My Light My Hood

Hong Kong Artists Reassembling parts of Hong Kong in a Garage

Illuminating the beginning of Staunton Street with a kind of nostalgic glow, the exhibition “My Light,My Hood” curated by Ceekayello is hard to miss in the hustle and bustle of SoHo.  Discreetly chosen to open in a former garage Kong Space, the group exhibition presents creative works of six artists of various artistic disciplines and their collective risk-taking spirit and aptitude to incorporate their newly acquired skills of neon light making into their arts, with the aim of taking viewers on a ride around places in Hong Kong that hold dear to the hearts of the artists, at the same time preserving the neon light culture of the city.

At the entrance of the exhibition is the skyline of Hong Kong shaped by colorful neon lights, it is the work of neon light old master Wong, who has passed on years of his skill and knowledge to the participating young artists.  The neon lights emit a paradoxical radiance that on one hand they trace the city’s iconic skyline and its incredible history of rapid development, and on the other hand shed light on the gradual disappearance of the neon light culture of Hong Kong.  

Courtesy of Ceekayello

The dichotomy of gain and loss, construction and destruction, resonates throughout the exhibition.  Hand embroidery artist @quiettomymess’ interactive embroidery installation has a witty title that plays on the similar sound of “tree” in Chinese and the interjection “Shhh”, and yet provokes a profound reflection on our relationship with nature when viewers are asked to stay quiet (Shhh!) and hold hands in order to light up the neon light leaves weaved in the work.  Installed with fallen branches collected in the artist’s most familiar neighborhoods, the work is the artist’s effort to call on community effort to listen to what the nature has to say and rebuild our beautiful neighborhood after the mass destruction caused by super typhoon Mangkhut.  Artist duo Rehyphenate have witnessed the transformation of Sai Ying Pun since the opening of MTR station in the neighborhood, the benefits of convenience and prosperity inevitably loosened up the close tie and harmony the community used to savor.  Recreating the spot for books swapping which was common in the old time, the work “A Stop for Your Book” takes us back to the time where life was tranquil and simple. 

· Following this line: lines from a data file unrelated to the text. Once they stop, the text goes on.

Simulation summary

Formula	Theory	Remark	Substitution energy (Pt taken from solid Pt, Mo returned to solid Mo) [eV]	Segregation energy (from the like site 4.6 Å deep, negative if this site is favored) [eV]
substitutional Pt atom in the top layer of Mo(100)	r2SCAN+rVV10 on rescaled rev-vdW-DF2 geometries	the same calculation in rev-vdW-DF2 missed its lab check on pure metals	-1.59	-1.76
DFT results

Q: What does r2SCAN give for Fe3Pd4 (C2/m)?
A: The site magnetic moment (max.) is 3.29 Bohr magnetons, the net magnetization is 1.26 T, the Fermi-level spin polarization magnitude is 55 % and the energy by which FM order is favored over the best competing order is 20 meV per magnetic atom.

Q: What does PBEsol give for Sc4PdPt2 (I4/mmm) (remark: the magnetic order is undecided)?
A: The site magnetic moment (max.) is 0.33 Bohr magnetons, the net magnetization is 0.11 T, the Fermi-level spin polarization magnitude is 0.00 % and the energy by which FM order is favored over the best competing order is 0.0 meV per magnetic atom.

Q: What does r2SCAN give for V12CoAl3 (Pmmm) (remark: the magnetic order is undecided)?
A: The site magnetic moment (max.) is 0.33 Bohr magnetons, the net magnetization is 0.00 T, the Fermi-level spin polarization magnitude is 0.00 % and the energy by which FM order is favored over the best competing order is 0.0 meV per magnetic atom.

Task: estimate the r2SCAN result for RbFe2Te3 (Cmcm).
Answer: site magnetic moment (max.) 3.23 Bohr magnetons, net magnetization 0.00 T and energy by which FM order is favored over the best competing order -336 meV per magnetic atom

Q: What does r2SCAN give for PuGaSb2 (C222_1)?
A: The site magnetic moment (max.) is 5.01 Bohr magnetons, the net magnetization is 0.00 T, the Fermi-level spin polarization magnitude is 0.00 % and the energy by which FM order is favored over the best competing order is -24 meV per magnetic atom.

Q: What does r2SCAN give for GeNbTe6 (C2/m)?
A: The site magnetic moment (max.) is 0.22 Bohr magnetons, the net magnetization is 0.00 T, the Fermi-level spin polarization magnitude is 0.00 % and the energy by which FM order is favored over the best competing order is -5 meV per magnetic atom.

Q: What does r2SCAN give for La4CoSn (F-43m) (remark: the magnetic order is undecided)?
A: The site magnetic moment (max.) is 0.75 Bohr magnetons, the net magnetization is 0.02 T, the Fermi-level spin polarization magnitude is 2 % and the energy by which FM order is favored over the best competing order is -2 meV per magnetic atom.

Task: estimate the r2SCAN result for Li2Sr3Sn2 (Immm) (remark: the magnetic order is undecided).
Answer: site magnetic moment (max.) 0.02 Bohr magnetons, net magnetization 0.02 T and Fermi-level spin polarization magnitude 24 %

Q: What does r2SCAN give for Mn6GeSi (P-6m2)?
A: The site magnetic moment (max.) is 3.52 Bohr magnetons, the net magnetization is 0.555 T, the Fermi-level spin polarization magnitude is 22 % and the energy by which FM order is favored over the best competing order is -84 meV per magnetic atom.

Q: What does r2SCAN give for La4SnSb2 (I-42d) (remark: the magnetic order is undecided)?
A: The site magnetic moment (max.) is 0.16 Bohr magnetons, the net magnetization is 0.08 T, the Fermi-level spin polarization magnitude is 15 % and the energy by which FM order is favored over the best competing order is 1 meV per magnetic atom.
First-principles data

We ran LAK on r2SCAN geometries on an O atom (bonded to 4 In at 2.11 to 2.39 Å) in a-InGaZnO$_{4}$ model prepared by cooling at 270 K/ps (undefected host, quenched structure no. 3) (remark: such values missed their lab check; a learned potential made the glass; the sign means little, as η is near 1) and found that its quadrupole coupling C_Q of ¹⁷O is 2.34 MHz.
We ran optB88-vdW//rev-vdW-DF2 on the (102) surface of NbAl3 [I4/mmm] (axes: 3.8 × 3.8 × 8.6 Å) (remark: not checked against measurements) and found that its work function is 4.3 eV.
When Hf migration by the vacancy mechanism in alpha-Al2O3 [R-3c] (path: the lowest for long-range travel within one plane, on Al's site, paired with a vacancy of Al, charge -2) is calculated with HSE06 hybrid DFT (remark: not checked against measurements), the lowest principal value of the saddle's elastic dipole less the ground state's orientation average (positive if it expands the crystal) is 0.0 eV, the middle principal value of the saddle's elastic dipole less the ground state's orientation average (positive if it expands the crystal) is 3.4 eV and the highest principal value of the saddle's elastic dipole less the ground state's orientation average (positive if it expands the crystal) is 19.3 eV.
We ran r2SCAN on HSE06 geometries on the P$_{\mathrm{Si}}$-Vac$_{\mathrm{O}}$ associate in low quartz (silicon(IV) oxide) (charge 0, spin 1/2, about C1 symmetry, nucleus: Si with 3 O at 1.64 Å, with the most spin) and found that its net spin on the atom (in its Voronoi cell) is 0.414 electrons.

Formula & Case & Functional & Remark & E$_{B}$(C 1s) (adsorbate-free surface E$_{vac}$ = 0, calibrated to one experimental line) [eV] \\
\hline
α-cristobalite SiO$_{2}$(101) with 4.9 Q³ silanols/nm² & C atom (in C3H9O3Si; bonded to 3 H and O; one of 3 alike) of the adsorbed product of the step O-H* + SiPh(OMe)3 → O-Si(OMe)3* + C6H6, surface concentration Γ = 0.61 nm⁻² & HSE06 ΔSCF on r²SCAN+rVV10 geometries & its lab check passed, but had no case like this; the product may have lower forms & 292.45 \\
| Formula | Space group | Case | Theory | Volume [Å³ per atom] | measured |
|---|---|---|---|---|---|
| Mg₂SSe | No. 115 | +1% biaxial strain in the (001) plane | PBE | 25.7 | - |
| PbRuP₂ | No. 160 | at 6 GPa | PBEsol | 20.5 | - |
| NbVO₅ | No. 8 | -1.6% biaxial strain in the (001) plane | PET-OMat-S (machine-learned potential) | 13.7 | - |
| TaSi2 | Cmcm | - | SevenNet-0 (machine-learned potential) | 15.0 | TaSi2 (P6422): volume 14.47 Å³/atom (diffraction) |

The subject of finding peace and tranquility in this concrete jungle is also manifested in the works of artists Daniel Kamp and Frédéric Bussière.  Kamp’s sculpture “The Place Between” is composed of contrasting elements of shape, texture and space.  Representing the vibrancy of Hong Kong city life, the neon lights are placed in between architectural stainless steel structures that suggest the skyscrapers in Hong Kong, surprisingly evoking a sense of ethereal stillness.  This calmness and lightness are grounded by the bedrocks at the base, implying it is the gift of nature.  Set against the background of Yuen Long Wetlands, Bussière’s lithograph, “The Sleeper in the Vale”, is a narrative of an android being murdered on a peaceful land surrounded by a city, juxtaposing the robotic lifestyle and ephemeral of modernity with the balance and eternity of nature.

Felix Chan’s “Dance of the Chinese Unicorn” and Rosetta Heung’s “Night Lights” are love letters to the neighborhoods in which they grew up.  Positioned beside each other, Chan’s colorful unicorn, a mascot in traditional Hakka culture, and Heung’s silhouette of Hong Kong high-rise inform the diversity of this multifaceted city.  

Together these artists have assembled not only their creativity and sentiments towards different parts of Hong Kong in a garage, but also our collective memory of Hong Kong culture and heritage.  With community effort, the “light” of our “hood”will continue to glow.

My Light My Hoodruns from December 3, 2018 to January 14, 2019 at Kong Art Space, 3 Staunton Street, Central, Hong Kong.